Start of Provided passage

Skip to main content

PDF Workflow

Dongler includes a Rust-native PDF extraction path for digitally born PDFs: text, page geometry, source anchors, table structure, image positions, and metadata rendered to Markdown, JSON, and LaTeX.

The intended workflow is:

import dongler

doc = dongler.load("invoice.pdf")
markdown = doc.to_markdown()
latex = doc.to_latex()

PDF Output Goals

  • Preserve readable page order.
  • Extract text into paragraphs and sections.
  • Convert positioned and ruled tables into structured table blocks where the detected grid is reliable.
  • Carry useful metadata.
  • Preserve block/page bounding boxes for citations.
  • Record image object positions and source anchors.
  • Render clean Markdown and LaTeX from the same document object.

Practical Checks

When you integrate Dongler into a PDF pipeline, start with these checks:

doc = dongler.load("report.pdf")
data = doc.to_dict()

print(data["metadata"]["word_count"])
print(data["metadata"]["block_count"])
for warning in data.get("warnings", []):
print(warning)

If word_count and block_count are both zero for a visually simple PDF, the file may be scanned, image-only, encrypted in an unusual way, or using a PDF encoding path Dongler does not yet model. Keep a small fixture for that document and file an issue with the PDF if it can be shared.

End of Provided passage

▶ _Brief_
List every bullet point that appears under the heading "PDF Output Goals" in the Dongler PDF workflow page.

Start of Material supplied

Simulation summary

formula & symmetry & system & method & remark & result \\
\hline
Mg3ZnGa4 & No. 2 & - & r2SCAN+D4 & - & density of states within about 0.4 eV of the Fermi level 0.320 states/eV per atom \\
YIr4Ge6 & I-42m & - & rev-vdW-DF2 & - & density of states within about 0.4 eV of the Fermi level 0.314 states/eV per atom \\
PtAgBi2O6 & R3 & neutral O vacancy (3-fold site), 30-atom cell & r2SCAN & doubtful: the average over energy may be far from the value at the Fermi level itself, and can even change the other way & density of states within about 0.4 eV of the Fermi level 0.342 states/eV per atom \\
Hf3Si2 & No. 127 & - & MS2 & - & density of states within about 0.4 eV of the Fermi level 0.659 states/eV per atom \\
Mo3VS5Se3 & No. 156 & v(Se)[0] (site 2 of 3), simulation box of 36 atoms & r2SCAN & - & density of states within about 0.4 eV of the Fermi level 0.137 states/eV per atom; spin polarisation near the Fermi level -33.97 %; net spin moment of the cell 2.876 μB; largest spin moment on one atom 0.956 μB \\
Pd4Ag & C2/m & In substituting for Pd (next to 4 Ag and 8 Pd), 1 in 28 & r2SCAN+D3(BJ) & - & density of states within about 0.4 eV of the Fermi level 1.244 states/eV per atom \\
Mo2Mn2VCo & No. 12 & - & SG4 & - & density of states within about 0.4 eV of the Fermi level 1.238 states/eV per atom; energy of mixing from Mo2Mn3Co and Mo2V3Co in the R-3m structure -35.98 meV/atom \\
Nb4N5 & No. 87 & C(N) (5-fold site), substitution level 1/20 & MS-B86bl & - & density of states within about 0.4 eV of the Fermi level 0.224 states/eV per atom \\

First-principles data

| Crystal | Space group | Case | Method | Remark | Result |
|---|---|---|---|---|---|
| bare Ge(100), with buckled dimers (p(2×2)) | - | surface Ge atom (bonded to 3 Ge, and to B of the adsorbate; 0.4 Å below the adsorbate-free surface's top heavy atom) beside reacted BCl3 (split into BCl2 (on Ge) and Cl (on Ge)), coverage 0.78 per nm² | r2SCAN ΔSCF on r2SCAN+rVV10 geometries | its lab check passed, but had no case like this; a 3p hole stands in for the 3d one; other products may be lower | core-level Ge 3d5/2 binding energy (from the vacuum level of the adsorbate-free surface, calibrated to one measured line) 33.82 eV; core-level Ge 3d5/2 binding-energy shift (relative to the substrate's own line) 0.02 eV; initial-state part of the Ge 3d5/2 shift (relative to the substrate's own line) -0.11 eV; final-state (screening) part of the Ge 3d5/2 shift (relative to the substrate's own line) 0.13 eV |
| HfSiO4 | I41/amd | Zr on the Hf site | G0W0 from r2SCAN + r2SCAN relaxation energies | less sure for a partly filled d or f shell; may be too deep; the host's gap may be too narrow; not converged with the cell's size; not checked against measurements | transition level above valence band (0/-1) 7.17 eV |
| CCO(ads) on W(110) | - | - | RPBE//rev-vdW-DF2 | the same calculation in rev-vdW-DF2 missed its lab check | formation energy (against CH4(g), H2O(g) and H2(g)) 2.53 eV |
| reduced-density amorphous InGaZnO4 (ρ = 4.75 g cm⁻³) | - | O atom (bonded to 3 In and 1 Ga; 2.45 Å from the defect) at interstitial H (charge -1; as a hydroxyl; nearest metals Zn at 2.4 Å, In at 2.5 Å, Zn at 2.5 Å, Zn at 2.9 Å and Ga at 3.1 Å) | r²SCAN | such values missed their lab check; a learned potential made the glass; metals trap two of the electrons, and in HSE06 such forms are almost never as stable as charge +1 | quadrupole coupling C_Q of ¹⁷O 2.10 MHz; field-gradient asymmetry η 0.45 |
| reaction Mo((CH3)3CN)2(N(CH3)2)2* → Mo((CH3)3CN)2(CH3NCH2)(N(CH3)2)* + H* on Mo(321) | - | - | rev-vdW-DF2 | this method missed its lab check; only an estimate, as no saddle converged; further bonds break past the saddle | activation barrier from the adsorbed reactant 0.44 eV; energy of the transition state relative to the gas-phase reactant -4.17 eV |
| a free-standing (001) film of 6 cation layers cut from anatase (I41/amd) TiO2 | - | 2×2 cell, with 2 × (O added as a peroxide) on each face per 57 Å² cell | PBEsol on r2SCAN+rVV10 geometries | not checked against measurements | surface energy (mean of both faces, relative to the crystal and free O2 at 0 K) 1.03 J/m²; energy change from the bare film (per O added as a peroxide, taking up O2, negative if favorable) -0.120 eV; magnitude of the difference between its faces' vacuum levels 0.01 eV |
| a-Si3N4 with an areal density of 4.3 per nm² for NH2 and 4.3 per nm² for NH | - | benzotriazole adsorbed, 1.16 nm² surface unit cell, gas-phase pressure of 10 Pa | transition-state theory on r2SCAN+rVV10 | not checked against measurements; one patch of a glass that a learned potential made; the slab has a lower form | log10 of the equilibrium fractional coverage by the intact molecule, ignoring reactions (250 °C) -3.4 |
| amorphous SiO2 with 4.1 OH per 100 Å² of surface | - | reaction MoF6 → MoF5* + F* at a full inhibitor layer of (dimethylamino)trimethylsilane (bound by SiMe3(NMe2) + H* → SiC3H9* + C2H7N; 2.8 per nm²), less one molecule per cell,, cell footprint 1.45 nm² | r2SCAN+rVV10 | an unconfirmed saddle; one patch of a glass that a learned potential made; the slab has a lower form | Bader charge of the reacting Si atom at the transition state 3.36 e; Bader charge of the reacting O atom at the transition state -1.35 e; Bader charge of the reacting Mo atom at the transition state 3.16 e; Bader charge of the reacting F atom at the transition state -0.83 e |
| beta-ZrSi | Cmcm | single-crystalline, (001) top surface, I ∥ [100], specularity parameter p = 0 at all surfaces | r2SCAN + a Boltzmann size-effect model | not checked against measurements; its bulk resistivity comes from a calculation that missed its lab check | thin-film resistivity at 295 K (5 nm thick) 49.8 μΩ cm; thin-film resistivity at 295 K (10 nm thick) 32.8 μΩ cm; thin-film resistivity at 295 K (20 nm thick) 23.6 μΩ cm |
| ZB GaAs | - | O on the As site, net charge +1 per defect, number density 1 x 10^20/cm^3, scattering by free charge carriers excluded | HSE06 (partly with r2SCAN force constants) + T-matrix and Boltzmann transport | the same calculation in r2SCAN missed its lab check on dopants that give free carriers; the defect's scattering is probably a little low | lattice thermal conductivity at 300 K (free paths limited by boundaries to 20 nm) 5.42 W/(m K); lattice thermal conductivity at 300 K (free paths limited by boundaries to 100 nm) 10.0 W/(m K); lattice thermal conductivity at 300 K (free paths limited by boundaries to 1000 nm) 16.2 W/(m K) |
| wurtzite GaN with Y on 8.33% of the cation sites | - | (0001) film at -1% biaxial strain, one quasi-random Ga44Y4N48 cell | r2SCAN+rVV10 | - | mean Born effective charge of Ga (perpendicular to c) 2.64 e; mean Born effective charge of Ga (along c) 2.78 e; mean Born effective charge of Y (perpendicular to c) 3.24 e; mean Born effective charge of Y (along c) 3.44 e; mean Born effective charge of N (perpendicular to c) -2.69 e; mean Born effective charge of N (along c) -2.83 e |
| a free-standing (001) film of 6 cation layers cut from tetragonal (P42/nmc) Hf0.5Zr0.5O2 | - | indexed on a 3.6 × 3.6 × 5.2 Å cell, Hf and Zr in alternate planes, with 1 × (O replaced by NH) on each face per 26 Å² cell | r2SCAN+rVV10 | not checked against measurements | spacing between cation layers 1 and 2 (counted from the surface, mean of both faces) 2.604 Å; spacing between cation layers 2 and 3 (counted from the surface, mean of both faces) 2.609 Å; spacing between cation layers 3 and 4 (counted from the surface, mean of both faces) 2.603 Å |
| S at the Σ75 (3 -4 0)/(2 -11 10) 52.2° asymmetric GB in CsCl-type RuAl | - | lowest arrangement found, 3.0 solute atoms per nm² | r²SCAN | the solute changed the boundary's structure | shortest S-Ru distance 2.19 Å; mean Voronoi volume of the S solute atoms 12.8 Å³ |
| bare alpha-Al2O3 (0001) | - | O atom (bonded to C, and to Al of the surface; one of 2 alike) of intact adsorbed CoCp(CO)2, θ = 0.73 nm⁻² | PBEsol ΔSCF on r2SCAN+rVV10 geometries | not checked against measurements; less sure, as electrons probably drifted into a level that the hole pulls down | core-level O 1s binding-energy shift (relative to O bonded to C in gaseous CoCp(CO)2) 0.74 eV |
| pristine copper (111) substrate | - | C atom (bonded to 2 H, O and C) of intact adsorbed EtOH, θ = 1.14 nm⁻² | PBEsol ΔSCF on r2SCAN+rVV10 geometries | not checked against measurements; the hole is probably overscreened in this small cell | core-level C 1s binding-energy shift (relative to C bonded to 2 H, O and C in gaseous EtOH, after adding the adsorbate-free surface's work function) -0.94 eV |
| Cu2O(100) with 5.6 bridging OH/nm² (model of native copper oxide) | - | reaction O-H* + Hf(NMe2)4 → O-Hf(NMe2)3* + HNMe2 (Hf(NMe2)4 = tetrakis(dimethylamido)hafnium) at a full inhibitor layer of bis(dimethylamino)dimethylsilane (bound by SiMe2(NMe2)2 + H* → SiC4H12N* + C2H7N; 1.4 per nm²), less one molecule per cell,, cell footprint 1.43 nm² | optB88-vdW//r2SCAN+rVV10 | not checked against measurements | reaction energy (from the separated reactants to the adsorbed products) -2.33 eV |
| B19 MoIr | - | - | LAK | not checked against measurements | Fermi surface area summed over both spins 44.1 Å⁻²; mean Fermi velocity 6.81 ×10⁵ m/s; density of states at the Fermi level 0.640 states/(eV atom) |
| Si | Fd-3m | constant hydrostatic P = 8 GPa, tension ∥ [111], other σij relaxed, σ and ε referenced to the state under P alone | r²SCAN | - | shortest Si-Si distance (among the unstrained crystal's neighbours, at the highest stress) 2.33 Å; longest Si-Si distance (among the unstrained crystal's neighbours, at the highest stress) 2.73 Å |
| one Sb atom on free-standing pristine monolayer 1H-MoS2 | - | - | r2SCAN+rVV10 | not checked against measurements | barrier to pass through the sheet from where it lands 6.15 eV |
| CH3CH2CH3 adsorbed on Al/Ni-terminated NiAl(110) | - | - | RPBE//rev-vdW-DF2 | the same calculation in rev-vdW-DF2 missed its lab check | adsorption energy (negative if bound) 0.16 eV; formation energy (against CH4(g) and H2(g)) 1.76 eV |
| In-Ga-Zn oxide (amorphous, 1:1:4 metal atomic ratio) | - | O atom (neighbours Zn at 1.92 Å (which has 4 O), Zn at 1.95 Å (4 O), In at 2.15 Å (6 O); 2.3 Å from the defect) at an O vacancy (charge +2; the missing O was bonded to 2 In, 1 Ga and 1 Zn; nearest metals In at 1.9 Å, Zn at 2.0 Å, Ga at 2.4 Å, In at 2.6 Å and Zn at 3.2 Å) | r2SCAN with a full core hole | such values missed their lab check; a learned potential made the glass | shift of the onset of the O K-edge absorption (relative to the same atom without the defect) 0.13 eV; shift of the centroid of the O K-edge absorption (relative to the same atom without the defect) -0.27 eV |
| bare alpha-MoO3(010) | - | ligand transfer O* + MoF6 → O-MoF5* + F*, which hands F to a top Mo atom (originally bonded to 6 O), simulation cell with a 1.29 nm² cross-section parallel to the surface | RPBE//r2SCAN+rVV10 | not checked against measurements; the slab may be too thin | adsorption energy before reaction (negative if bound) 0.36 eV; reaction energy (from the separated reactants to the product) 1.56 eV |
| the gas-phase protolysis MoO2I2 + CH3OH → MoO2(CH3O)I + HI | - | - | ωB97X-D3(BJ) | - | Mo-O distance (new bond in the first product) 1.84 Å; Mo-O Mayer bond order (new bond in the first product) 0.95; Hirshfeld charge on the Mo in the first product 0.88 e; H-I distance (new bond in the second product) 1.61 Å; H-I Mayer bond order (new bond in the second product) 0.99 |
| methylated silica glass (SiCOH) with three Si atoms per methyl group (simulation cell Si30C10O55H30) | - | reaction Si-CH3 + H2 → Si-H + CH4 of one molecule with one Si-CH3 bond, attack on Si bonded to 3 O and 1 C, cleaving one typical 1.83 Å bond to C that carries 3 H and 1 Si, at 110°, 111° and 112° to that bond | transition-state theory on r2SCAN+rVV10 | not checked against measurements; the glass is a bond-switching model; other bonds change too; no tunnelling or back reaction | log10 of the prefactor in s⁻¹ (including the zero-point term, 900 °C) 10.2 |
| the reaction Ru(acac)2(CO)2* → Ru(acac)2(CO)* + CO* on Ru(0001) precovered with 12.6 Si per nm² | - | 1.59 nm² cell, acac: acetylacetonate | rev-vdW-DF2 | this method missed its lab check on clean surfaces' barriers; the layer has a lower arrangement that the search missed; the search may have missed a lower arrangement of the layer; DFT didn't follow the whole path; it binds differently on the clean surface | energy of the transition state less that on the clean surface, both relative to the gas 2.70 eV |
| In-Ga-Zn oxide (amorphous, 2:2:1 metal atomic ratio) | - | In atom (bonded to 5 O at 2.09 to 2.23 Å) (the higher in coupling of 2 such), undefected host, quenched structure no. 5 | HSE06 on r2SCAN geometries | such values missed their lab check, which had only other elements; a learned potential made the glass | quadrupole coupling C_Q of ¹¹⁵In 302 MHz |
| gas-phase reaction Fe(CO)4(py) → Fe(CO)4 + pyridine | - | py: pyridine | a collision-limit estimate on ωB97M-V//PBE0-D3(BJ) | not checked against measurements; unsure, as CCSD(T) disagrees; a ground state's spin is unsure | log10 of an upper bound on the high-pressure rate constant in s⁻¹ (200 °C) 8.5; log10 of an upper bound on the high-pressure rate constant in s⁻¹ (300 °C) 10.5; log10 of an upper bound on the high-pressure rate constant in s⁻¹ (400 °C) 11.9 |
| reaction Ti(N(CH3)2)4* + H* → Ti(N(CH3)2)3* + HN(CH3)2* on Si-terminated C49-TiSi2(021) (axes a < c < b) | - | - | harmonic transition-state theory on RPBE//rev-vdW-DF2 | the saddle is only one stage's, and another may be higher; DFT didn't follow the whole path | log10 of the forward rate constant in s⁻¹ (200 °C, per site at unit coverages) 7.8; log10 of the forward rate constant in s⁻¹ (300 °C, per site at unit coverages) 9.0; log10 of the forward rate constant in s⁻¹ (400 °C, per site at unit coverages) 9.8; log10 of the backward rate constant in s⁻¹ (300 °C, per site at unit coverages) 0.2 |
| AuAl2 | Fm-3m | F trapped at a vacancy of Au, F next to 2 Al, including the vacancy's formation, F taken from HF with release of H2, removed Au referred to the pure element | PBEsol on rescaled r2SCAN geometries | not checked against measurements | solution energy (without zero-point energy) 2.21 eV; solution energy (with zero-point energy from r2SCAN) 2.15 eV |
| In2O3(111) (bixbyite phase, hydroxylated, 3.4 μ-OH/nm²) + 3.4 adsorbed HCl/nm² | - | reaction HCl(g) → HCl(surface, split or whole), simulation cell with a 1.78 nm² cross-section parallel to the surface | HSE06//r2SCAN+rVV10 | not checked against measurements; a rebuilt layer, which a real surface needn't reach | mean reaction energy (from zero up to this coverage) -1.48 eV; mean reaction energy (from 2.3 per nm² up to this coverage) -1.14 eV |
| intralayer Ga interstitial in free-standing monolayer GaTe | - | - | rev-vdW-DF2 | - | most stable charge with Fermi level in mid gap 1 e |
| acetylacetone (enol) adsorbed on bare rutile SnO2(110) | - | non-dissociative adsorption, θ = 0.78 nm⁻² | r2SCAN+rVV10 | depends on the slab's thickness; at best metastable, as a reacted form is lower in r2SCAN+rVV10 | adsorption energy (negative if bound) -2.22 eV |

End of Material supplied

▶ _Finished task_
- Preserve readable page order.
- Extract text into paragraphs and sections.
- Convert positioned and ruled tables into structured table blocks where the detected grid is reliable.
- Carry useful metadata.
- Preserve block/page bounding boxes for citations.
- Record image object positions and source anchors.
- Render clean Markdown and LaTeX from the same document object.